- [Exercise goal]: The word "direct" may appear in some lines of the data; copy every such line.

(Stored items)
════════════════════
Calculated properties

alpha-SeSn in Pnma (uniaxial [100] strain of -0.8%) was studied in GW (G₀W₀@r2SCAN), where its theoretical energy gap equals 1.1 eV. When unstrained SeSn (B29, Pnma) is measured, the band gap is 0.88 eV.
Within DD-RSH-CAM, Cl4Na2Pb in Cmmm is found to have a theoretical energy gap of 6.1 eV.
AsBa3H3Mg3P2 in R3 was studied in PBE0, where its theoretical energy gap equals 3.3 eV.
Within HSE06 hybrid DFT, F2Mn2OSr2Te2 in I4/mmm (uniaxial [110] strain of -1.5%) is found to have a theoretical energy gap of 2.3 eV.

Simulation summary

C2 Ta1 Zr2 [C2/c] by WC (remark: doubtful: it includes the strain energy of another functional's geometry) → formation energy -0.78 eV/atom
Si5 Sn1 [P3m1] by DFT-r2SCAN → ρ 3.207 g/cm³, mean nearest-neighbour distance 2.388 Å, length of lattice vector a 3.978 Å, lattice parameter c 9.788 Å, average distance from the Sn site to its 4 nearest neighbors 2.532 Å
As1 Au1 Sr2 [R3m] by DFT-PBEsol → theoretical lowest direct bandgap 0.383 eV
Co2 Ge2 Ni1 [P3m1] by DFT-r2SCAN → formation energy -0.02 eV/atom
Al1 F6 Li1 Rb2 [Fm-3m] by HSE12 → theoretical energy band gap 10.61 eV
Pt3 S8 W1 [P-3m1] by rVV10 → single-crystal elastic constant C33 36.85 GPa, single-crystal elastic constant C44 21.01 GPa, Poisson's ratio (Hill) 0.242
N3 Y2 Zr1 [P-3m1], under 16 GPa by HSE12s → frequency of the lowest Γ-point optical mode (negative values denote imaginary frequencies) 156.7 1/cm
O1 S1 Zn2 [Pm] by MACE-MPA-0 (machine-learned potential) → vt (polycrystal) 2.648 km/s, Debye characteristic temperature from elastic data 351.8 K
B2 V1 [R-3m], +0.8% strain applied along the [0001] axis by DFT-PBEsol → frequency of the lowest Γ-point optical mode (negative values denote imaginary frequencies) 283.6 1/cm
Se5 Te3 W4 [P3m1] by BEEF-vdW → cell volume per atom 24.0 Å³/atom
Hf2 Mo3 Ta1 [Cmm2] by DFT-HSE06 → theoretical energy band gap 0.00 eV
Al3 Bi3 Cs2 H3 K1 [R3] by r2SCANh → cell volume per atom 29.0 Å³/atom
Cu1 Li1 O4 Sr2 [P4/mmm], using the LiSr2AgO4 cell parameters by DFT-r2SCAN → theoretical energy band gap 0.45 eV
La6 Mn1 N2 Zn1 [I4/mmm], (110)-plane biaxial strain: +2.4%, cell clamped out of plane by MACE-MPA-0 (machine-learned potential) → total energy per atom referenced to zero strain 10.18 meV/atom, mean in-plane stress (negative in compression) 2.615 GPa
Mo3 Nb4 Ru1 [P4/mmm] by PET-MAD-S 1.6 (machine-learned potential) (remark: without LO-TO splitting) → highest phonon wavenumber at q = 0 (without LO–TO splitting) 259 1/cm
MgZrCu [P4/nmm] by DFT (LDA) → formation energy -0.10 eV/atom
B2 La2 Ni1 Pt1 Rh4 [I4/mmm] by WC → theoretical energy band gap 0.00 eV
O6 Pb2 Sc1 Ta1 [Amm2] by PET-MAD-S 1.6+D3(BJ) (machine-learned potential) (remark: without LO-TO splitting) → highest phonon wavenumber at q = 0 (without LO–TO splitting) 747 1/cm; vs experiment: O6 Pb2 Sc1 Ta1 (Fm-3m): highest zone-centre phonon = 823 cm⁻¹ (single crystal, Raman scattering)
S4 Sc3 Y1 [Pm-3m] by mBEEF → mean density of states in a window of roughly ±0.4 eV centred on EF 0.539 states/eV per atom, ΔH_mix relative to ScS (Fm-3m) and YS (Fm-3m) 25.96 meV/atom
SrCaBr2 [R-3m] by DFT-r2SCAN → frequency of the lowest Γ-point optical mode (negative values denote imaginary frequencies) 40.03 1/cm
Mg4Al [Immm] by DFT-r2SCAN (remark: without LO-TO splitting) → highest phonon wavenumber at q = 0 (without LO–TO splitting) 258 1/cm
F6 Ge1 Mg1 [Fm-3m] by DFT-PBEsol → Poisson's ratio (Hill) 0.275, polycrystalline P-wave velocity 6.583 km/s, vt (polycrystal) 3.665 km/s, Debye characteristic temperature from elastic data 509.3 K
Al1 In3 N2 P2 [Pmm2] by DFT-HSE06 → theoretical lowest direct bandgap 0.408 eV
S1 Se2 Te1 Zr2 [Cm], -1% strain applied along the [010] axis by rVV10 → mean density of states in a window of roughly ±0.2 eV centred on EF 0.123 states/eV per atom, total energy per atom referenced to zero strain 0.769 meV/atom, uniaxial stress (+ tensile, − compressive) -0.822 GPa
════════════════════
- [Task output]:
As1 Au1 Sr2 [R3m] by DFT-PBEsol → theoretical lowest direct bandgap 0.383 eV
Al1 In3 N2 P2 [Pmm2] by DFT-HSE06 → theoretical lowest direct bandgap 0.408 eV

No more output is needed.